In 1876, McKinley was elected to Congress, where he became the Republican Party's expert on the protective tariff, which he promised would bring prosperity. He was elected Ohio's governor in 1891 and 1893, steering a moderate course between capital and labor interests. McKinley secured the Republican nomination for president in 1896.

PRESIDENCY

William McKinley's campaign for US president was successful, defeating William Jennings Bryan, who was both the Democratic and Populist nominee, on November 3, 1896. McKinley stayed at home in Canton, Ohio, running a front porch campaign that reached millions through press coverage of his speeches, due to his wife's poor health, while Bryan toured the nation by rail. McKinley forged an electoral coalition of the well-to-do, urban dwellers, and prosperous farmers that kept the Republicans in power most of the time until 1932.


McKinley was sworn in as president on March 4, 1897, as his wife and mother looked on.

Chief Justice Melville Fuller swears in William McKinley as president; outgoing President Grover Cleveland at right.

William McKinley's inauguration was the first to be recorded by a motion picture camera.

President William McKinley had a pet parrot that he named "Washington Post."

During his presidency, McKinley supported higher tariffs (taxes on countries which trade with the US).

For decades, rebels in Cuba had waged an intermittent campaign for freedom from Spanish colonial rule. McKinley wanted Spain to grant independence to the island without conflict. However, Spanish reprisals against the rebels grew ever harsher. When American consul Fitzhugh Lee reported riots in Havana, McKinley agreed to send the battleship USS Maine there to protect American lives and property. On February 15, 1898 the Maine exploded and sank with 266 men killed blown up by an underwater mine. When the USS Maine was sunk, the public wanted war.

Wreckage of USS Maine, 1898

McKinley continued to negotiate for Cuban independence, but Spain refused McKinley's proposals, and on April 11, 1898, McKinley turned the matter over to Congress, who declared war on April 20th. The U.S. victory was quick and decisive. And the Spanish-American War started the era of imperialism for the United States.



As well as occupying Cuba, during his term, President McKinley also annexed Hawaii, the Philippines, and Wake Island.

President McKinley took great care to accommodate the First Lady's epilepsy. In a break with tradition, he insisted that Ida be seated next to him at state dinners rather than at the other end of the table. At receiving lines, she alone remained seated.
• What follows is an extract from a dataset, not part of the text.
0.3219], ["Si", 0.7576, 0.0061, 0.3202], ["Si", 0.5014, 0.7466, 0.3203], ["Si", 0.7434, 0.4934, 0.3238], ["Si", 0.125, 0.125, 0.2818], ["Si", 0.375, 0.375, 0.2818], ["Si", 0.125, 0.625, 0.2818], ["Si", 0.375, 0.875, 0.2818], ["Si", 0.625, 0.125, 0.2818], ["Si", 0.875, 0.375, 0.2818], ["Si", 0.625, 0.625, 0.2818], ["Si", 0.875, 0.875, 0.2818], ["Si", 0.0, 0.0, 0.2415], ["Si", 0.25, 0.25, 0.2415], ["Si", 0.0, 0.5, 0.2415], ["Si", 0.25, 0.75, 0.2415], ["Si", 0.5, 0.0, 0.2415], ["Si", 0.75, 0.25, 0.2415], ["Si", 0.5, 0.5, 0.2415], ["Si", 0.75, 0.75, 0.2415], ["Si", 0.125, 0.375, 0.2013], ["Si", 0.375, 0.125, 0.2013], ["Si", 0.125, 0.875, 0.2013], ["Si", 0.375, 0.625, 0.2013], ["Si", 0.625, 0.375, 0.2013], ["Si", 0.875, 0.125, 0.2013], ["Si", 0.625, 0.875, 0.2013], ["Si", 0.875, 0.625, 0.2013], ["Si", 0.0, 0.25, 0.161], ["Si", 0.25, 0.0, 0.161], ["Si", 0.0, 0.75, 0.161], ["Si", 0.25, 0.5, 0.161], ["Si", 0.5, 0.25, 0.161], ["Si", 0.75, 0.0, 0.161], ["Si", 0.5, 0.75, 0.161], ["Si", 0.75, 0.5, 0.161], ["Si", 0.125, 0.125, 0.1208], ["Si", 0.375, 0.375, 0.1208], ["Si", 0.125, 0.625, 0.1208], ["Si", 0.375, 0.875, 0.1208], ["Si", 0.625, 0.125, 0.1208], ["Si", 0.875, 0.375, 0.1208], ["Si", 0.625, 0.625, 0.1208], ["Si", 0.875, 0.875, 0.1208], ["Si", 0.0043, 0.9979, 0.0815], ["Si", 0.2554, 0.2457, 0.082], ["Si", 0.9992, 0.5017, 0.0783], ["Si", 0.2499, 0.7497, 0.079], ["Si", 0.5018, 0.9975, 0.0783], ["Si", 0.7504, 0.2499, 0.0814], ["Si", 0.4953, 0.5018, 0.0806], ["Si", 0.7523, 0.7466, 0.0783], ["Si", 0.1356, 0.3733, 0.0428], ["Si", 0.3726, 0.1227, 0.0382], ["Si", 0.1241, 0.8744, 0.0385], ["Si", 0.3756, 0.6282, 0.0372], ["Si", 0.6203, 0.3708, 0.0427], ["Si", 0.8812, 0.1278, 0.0434], ["Si", 0.6301, 0.8752, 0.0368], ["Si", 0.8689, 0.6153, 0.0336], ["Si", 0.0338, 0.2242, 0.006], ["Si", 0.2319, 0.0157, 0.9973], ["Si", 0.9653, 0.7839, 0.0003], ["Si", 0.2667, 0.4805, 0.9992], ["Si", 0.4754, 0.2762, 0.0017], ["Si", 0.774, 0.0006, 0.0009], ["Si", 0.5341, 0.719, 0.9979], ["Si", 0.7173, 0.4899, 0.9955], ["O", 0.9295, 0.0042, 0.529], ["O", 0.8252, 0.9457, 0.6054], ["O", 0.8534, 0.2372, 0.9003], ["O", 0.4311, 0.1216, 0.5425], ["O", 0.56, 0.4145, 0.8045], ["O", 0.2732, 0.0859, 0.8072], ["Nb", 0.3211, 0.7062, 0.5407], ["Ga", 0.7893, 0.0677, 0.6938], ["O", 0.0889, 0.8952, 0.6163], ["Ga", 0.4978, 0.476, 0.5004], ["O", 0.8304, 0.4127, 0.5126], ["O", 0.2935, 0.9711, 0.9558], ["O", 0.4175, 0.9942, 0.7448], ["O", 0.1668, 0.728, 0.519], ["O", 0.1867, 0.5113, 0.9583], ["Nb", 0.1852, 0.5114, 0.8109], ["O", 0.5135, 0.5644, 0.7417], ["O", 0.1719, 0.0565, 0.5316], ["O", 0.2478, 0.7412, 0.9114], ["O", 0.5377, 0.252, 0.744], ["Nb", 0.9799, 0.8608, 0.7367], ["O", 0.5859, 0.3515, 0.8908], ["Nb", 0.9453, 0.1146, 0.773], ["Ga", 0.9134, 0.5563, 0.7559], ["O", 0.0411, 0.0065, 0.4474], ["O", 0.7235, 0.8632, 0.5217], ["Ga", 0.0843, 0.9096, 0.8392], ["O", 0.4344, 0.8283, 0.8765], ["O", 0.1114, 0.7742, 0.7193], ["O", 0.8635, 0.8734, 0.4162], ["O", 0.8321, 0.1065, 0.8265], ["O", 0.0924, 0.5034, 0.4948], ["O", 0.253, 0.5985, 0.7625], ["O", 0.7089, 0.8735, 0.8487], ["O", 0.9246, 0.4268, 0.4358], ["O", 0.0369, 0.2053, 0.8112], ["Ga", 0.2717, 0.1876, 0.5497], ["O", 0.9078, 0.5933, 0.5618], ["O", 0.6256, 0.6055, 0.9842], ["Nb", 0.3893, 0.9679, 0.8002], ["Ga", 0.6866, 0.0365, 0.845], ["O", 0.2862, 0.7336, 0.4493], ["Ga", 0.3065, 0.7236, 0.8573], ["O", 0.0874, 0.2929, 0.8795], ["O", 0.756, 0.4439, 0.6002], ["O", 0.0043, 0.5227, 0.9089], ["Ga", 0.2511, 0.5188, 0.6253], ["O", 0.4843, 0.7955, 0.521], ["Ga", 0.1816, 0.9741, 0.5821], ["O", 0.9038, 0.7033, 0.6395], ["O", 0.568, 0.3517, 0.5347], ["Ga", 0.9542, 0.1706, 0.8618], ["O", 0.5134, 0.2292, 0.9556], ["Nb", 0.0887, 0.3787, 0.9282], ["O", 0.4054, 0.9033, 0.4145], ["Ga", 0.0444, 0.0729, 0.4954], ["O", 0.2379, 0.1292, 0.601], ["Nb", 0.918, 0.5536, 0.6152], ["O", 0.3876, 0.3935, 0.9866], ["Ga", 0.2605, 0.2378, 0.6427], ["O", 0.3765, 0.4472, 0.8884], ["O", 0.3067, 0.6316, 0.5885], ["O", 0.3679, 0.1694, 0.6789], ["Nb", 0.7853, 0.9906, 0.5552], ["O", 0.3462, 0.1945, 0.8742], ["O", 0.171, 0.6024, 0.8581], ["O", 0.8903, 0.9234, 0.6867], ["O", 0.0233, 0.5189, 0.7953], ["O", 0.9905, 0.3024, 0.9656], ["Ga", 0.9365, 0.5467, 0.5102], ["O", 0.4897, 0.7782, 0.9569], ["Nb", 0.9763, 0.3364, 0.6923], ["Ga", 0.1601, 0.6473, 0.4693], ["O", 0.0655, 0.6274, 0.4258], ["O", 0.378, 0.5862, 0.8268], ["O", 0.3679, 0.3849, 0.4161], ["Nb", 0.7062, 0.2285, 0.927], ["O", 0.2349, 0.3551, 0.8159], ["O", 0.5461, 0.5011, 0.4498], ["Ga", 0.4182, 0.6465, 0.7763], ["O", 0.733, 0.3894, 0.9595], ["O", 0.8695, 0.8924, 0.9855], ["O", 0.6243, 0.5798, 0.5246], ["O", 0.2699, 0.5798, 0.6744], ["Ga", 0.1463, 0.3394, 0.4872], ["O", 0.0287, 0.5029, 0.716], ["Ga", 0.7114, 0.4508, 0.5485], ["O", 0.9426, 0.2698, 0.7408], ["Nb", 0.5845, 0.195, 0.5651], ["O", 0.0769, 0.5058, 0.6184], ["O", 0.7471, 0.1682, 0.5493], ["O", 0.6323, 0.3969, 0.6891], ["Nb", 0.0792, 0.6817, 0.9092], ["O", 0.9913, 0.9216, 0.7924], ["O", 0.7373, 0.1008, 0.9659], ["Ga", 0.3709, 0.849, 0.9297], ["O", 0.3647, 0.5672, 0.5109], ["Ga", 0.5764, 0.7823, 0.8481], ["O", 0.6043, 0.6184, 0.8598], ["O", 0.7464, 0.2222, 0.4516], ["O", 0.3208, 0.8827, 0.5689], ["Ga", 0.87, 0.3109, 0.47], ["O", 0.8875, 0.7218, 0.7497], ["O", 0.1956, 0.2507, 0.4442], ["O", 0.796, 0.062, 0.7483], ["Ga", 0.1959, 0.1974, 0.8419], ["O", 0.5938, 0.0911, 0.4156], ["O", 0.6, 0.0079, 0.5713], ["Nb", 0.4876, 0.121, 0.7132], ["O", 0.2621, 0.3288, 0.525], ["O", 0.0244, 0.7386, 0.9578], ["O", 0.6045, 0.246, 0.6156], ["Ga", 0.7218, 0.3402, 0.6462], ["Ga", 0.1684, 0.6105, 0.713], ["O", 0.1137, 0.2712, 0.6708], ["O", 0.1214, 0.1153, 0.9879], ["O", 0.5269, 0.0355, 0.82], ["Ga", 0.4622, 0.9439, 0.5469], ["Nb", 0.5252, 0.4709, 0.8545], ["O", 0.6213, 0.061, 0.6857], ["O", 0.316, 0.369, 0.617], ["O", 0.6427, 0.1174, 0.8907], ["O", 0.0179, 0.7913, 0.8735], ["O", 0.6631, 0.7547, 0.4393], ["Nb", 0.6099, 0.4244, 0.743], ["O", 0.2407, 0.2896, 0.9382], ["O", 0.4759, 0.7916, 0.7976], ["O", 0.0864, 0.056, 0.866], ["O", 0.0052, 0.2399, 0.4948], ["Nb", 0.3946, 0.2941, 0.9136], ["O", 0.8352, 0.2165, 0.6697], ["O", 0.2417, 0.8486, 0.8246], ["O", 0.8683, 0.4401, 0.6609], ["Nb", 0.6781, 0.7239, 0.4934], ["Ga", 0.9412, 0.8678, 0.6362], ["O", 0.0417, 0.0406, 0.7343], ["O", 0.7699, 0.4701, 0.7551], ["O", 0.8334, 0.6639, 0.4884]]}, "definitions": "The barrier for holes is the channel's valence edge less the insulator's, and that for electrons is the insulator's conduction edge less the channel's. By our own rule, the glass's valence edge passes over one filled level for every 20 anions, which in oxides usually puts it 0.2 to 0.7 eV under the highest, and with nitrogen can put it further. Its conduction edge passes over up to as many empty levels that are spread over fewer than ten atoms.", "notes_on_the_results": {"why_null": "Most of this design's stacks have no gap, so charge can cross their interfaces and pin the line-up. The mean barriers are left null, as are those of each stack with no gap."}, "run_times": ["r²SCAN and HSE06 on the channel's crystal in our DFT code (8 atoms): 26 s on 16 vCPUs (Intel Xeon).", "melt, quench and vibrations of the glass with PET-MAD, 6 runs (110 atoms): 2,118 to 2,703 s each on 4 vCPUs (AMD EPYC).", "r²SCAN relaxation of the glass in our DFT code, 6 runs (110 atoms): 186 to 774 s each on 16 vCPUs (AMD EPYC, Intel Xeon).", "levels of the glass in our DFT code, once with HSE06 and twice with dielectric-dependent PBE0, 6 runs (110 atoms): 382 to 676 s each on 16 vCPUs (AMD EPYC, Intel Xeon).", "melt and quench of the insulator on the channel with PET-MAD, 10 runs (226 atoms): 1,170 to 1,591 s each on 16 vCPUs (AMD EPYC).", "r²SCAN relaxation of the stack in our DFT code, 10 runs (226 atoms): 183 to 488 s each on 16 vCPUs (AMD EPYC, Intel Xeon)."]}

Guests noted that whenever Mrs. McKinley was about to undergo a seizure, the President would gently place a napkin or handkerchief over her face to conceal her contorted features. When it passed, he would remove it and resume whatever he was doing as if nothing had happened.

McKinley was elected to a second term as president in 1900. His second term did not last very long. He was shot by an anarchist named Leon Czolgosz on September 6, 1901.

ASSASSINATION

President William McKinley was shot at the Temple of Music at the Pan-American Exposition in Buffalo, New York during a public handshaking reception. Czolgosz said the President committed war crimes in the Philippines and was an enemy of the people.

Artist's conception of the shooting of McKinley

As he lay dying McKinley whispered the words of his favourite hymn "Nearer, my God, to thee, nearer to thee, e'en though it be a cross that raiseth me". The lifelong Methodist told the attending doctor "This has been my constant prayer."

William McKinley's wounds were not properly dressed and he died of gangrene on September 14, 1901. McKinley was the third American President to be assassinated.

Leon Czolgosz was the fourth child of Polish immigrants; he worked in a wire mill and attended socialist meetings. He shot President William McKinley three years after suffering a mental breakdown and was executed in the electric chair.

After the assassination of her husband, Ida McKinley lost much of her will to live. Her health eroded as she withdrew to the safety of her home, where she was cared for by her younger sister.

President McKinley was interred at the Werts Receiving Vault at West Lawn Cemetery until his memorial was built. Ida visited daily until her own death on May 26, 1907.